Meet Hadrian, The Bricklaying Robot That Can Build a House in 2 Days

Friday, 26 June 2015 - 12:55PM
Robotics
Friday, 26 June 2015 - 12:55PM
Meet Hadrian, The Bricklaying Robot That Can Build a House in 2 Days
Australia's newest employee is a bricklayer- a robot bricklayer, that is.

Mark Pivac, an Australian Engineer, has built the world's first fully automated bricklaying robot. Named Hadrian, after the wall (ha ha), he can build houses in two hours, and, what's more, is capable of working tirelessly 24 hours a day, 365 days a year. In an interview with PerthNow, Pivac explained that this invention was a response to the lack of available workers, and that he believes the robot might be able to fill the current gap for skilled bricklayers.

Opening quote
"People have been laying bricks for about 6,000 years and ever since the industrial revolution, they have tried to automate the bricklaying We're at a technological nexus where a few different technologies have got to the level where it's now possible to do it. And that's what we've done,"
Closing quote


Hadrian's computing system will first determine the location of every brick to be laid, based on a 3D design of the building in question. It's motors then individually cut and lay the brick in sequence, all at an astounding rate of up to 1000 bricks per hour. Better still, Hadrian doesn't even need to move or readjust during the laying process, since it is equipped with 28 foot long boom manipulator which can set brick, and slather mortar. 

As well as its rapid laying rate, Pivac's creation is also able to lay brick with such accuracy that it can factor in space for pipes and wiring into its work. With the potential for Hadrian to create up to 150 homes per year, Pivac's creation is controversial, with many suggesting it's an attack on skilled labor. But Pivac insists he is not out to steal jobs, arguing that his creation is a response to a drop off in interest in the field.

Opening quote
"We have absolutely nothing against bricklayers. The problem is the average age of bricklayers is going up and it's difficult to attract new young people to the trade."
Closing quote


Having gained significant backing from both the public and private sectors, Pivac hopes to further develop and market Hadrian in Australia, and someday, even expand to the rest of the world.

----------------

■ What to do
According to the article on the bricklaying robot Hadrian, how long is the boom manipulator that the robot is equipped with?

----------------

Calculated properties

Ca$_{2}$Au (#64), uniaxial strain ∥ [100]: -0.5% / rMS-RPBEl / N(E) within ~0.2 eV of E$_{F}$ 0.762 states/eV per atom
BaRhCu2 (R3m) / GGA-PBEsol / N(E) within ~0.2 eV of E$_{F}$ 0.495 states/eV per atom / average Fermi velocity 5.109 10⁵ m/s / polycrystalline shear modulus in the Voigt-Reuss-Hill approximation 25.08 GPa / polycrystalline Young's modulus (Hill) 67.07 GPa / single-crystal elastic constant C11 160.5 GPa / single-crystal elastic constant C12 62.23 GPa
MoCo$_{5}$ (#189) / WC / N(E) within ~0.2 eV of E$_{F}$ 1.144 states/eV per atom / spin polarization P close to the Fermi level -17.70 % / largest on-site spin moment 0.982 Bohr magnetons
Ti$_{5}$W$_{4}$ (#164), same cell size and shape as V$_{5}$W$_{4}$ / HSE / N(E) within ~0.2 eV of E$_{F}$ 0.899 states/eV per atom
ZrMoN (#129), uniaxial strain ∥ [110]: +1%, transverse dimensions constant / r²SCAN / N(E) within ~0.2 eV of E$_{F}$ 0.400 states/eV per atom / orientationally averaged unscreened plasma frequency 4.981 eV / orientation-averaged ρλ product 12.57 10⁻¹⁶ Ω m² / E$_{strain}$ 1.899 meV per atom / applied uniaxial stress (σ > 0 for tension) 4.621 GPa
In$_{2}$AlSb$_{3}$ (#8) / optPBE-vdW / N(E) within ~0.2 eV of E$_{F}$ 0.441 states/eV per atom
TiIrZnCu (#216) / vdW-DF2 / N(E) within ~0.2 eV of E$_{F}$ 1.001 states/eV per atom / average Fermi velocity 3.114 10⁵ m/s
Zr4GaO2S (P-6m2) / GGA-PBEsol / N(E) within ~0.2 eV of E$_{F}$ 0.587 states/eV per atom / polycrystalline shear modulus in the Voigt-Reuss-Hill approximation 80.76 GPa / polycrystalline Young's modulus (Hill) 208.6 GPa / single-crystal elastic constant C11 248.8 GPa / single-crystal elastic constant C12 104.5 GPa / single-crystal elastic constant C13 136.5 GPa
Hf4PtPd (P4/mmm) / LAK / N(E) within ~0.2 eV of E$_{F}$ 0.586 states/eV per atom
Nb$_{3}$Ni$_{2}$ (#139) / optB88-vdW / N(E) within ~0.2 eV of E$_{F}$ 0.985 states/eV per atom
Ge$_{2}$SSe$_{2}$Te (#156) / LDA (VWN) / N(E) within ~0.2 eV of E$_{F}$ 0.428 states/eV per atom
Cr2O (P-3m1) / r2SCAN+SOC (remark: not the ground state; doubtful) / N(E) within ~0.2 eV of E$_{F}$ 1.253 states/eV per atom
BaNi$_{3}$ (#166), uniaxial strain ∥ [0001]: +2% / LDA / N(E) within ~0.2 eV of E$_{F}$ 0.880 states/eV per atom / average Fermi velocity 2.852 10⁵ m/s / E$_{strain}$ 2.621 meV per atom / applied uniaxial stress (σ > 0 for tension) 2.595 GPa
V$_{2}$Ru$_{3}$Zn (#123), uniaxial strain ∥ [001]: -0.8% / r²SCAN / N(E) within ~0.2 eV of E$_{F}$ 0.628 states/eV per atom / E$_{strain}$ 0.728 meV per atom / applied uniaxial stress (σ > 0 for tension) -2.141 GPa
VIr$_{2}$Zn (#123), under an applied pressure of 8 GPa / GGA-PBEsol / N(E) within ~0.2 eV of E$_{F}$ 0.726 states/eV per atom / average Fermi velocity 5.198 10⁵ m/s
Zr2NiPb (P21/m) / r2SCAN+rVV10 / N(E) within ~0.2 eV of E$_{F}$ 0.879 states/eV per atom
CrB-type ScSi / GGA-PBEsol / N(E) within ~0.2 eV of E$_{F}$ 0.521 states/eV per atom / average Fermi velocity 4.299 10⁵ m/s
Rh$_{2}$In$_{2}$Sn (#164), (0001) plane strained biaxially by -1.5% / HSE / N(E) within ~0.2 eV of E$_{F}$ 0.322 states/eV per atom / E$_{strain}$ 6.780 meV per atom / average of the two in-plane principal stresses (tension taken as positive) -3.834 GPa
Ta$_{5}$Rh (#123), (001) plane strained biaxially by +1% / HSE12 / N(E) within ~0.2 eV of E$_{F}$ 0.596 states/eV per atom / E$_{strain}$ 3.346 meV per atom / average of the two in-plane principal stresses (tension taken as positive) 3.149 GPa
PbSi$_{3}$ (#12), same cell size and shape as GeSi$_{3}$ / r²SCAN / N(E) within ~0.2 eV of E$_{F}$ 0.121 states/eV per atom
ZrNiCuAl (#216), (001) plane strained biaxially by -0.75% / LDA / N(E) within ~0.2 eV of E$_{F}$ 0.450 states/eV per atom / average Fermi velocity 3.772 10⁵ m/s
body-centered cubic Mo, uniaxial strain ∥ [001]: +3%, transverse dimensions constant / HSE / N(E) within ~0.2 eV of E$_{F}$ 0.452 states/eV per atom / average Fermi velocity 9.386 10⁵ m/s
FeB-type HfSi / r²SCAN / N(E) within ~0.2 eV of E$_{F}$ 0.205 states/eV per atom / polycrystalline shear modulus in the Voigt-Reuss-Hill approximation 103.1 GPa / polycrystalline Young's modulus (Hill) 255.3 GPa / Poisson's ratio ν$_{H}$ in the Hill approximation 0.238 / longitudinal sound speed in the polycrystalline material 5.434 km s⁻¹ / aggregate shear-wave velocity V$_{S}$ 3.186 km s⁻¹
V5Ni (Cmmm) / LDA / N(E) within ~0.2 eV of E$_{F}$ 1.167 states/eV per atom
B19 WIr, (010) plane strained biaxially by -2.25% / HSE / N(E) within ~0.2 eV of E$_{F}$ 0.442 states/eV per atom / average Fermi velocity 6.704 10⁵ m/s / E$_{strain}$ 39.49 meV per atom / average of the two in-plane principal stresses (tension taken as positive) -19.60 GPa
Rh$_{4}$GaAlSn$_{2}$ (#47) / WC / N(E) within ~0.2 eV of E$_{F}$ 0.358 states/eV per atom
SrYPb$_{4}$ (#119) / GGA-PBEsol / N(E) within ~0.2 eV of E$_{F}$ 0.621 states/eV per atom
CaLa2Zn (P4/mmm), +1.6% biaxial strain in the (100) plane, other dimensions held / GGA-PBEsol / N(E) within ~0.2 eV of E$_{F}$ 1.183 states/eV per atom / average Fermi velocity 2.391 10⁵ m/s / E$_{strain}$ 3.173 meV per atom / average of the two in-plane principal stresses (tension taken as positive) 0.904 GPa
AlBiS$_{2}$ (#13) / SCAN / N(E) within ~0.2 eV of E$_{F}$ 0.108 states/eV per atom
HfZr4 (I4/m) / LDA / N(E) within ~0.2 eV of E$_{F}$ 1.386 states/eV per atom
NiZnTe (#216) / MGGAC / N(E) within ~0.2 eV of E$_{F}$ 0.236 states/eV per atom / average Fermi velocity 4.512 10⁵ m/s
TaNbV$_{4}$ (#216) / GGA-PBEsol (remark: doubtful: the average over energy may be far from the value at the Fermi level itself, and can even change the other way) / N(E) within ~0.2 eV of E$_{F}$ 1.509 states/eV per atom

----------------

■ Solved exercise
The boom manipulator is 28 feet long.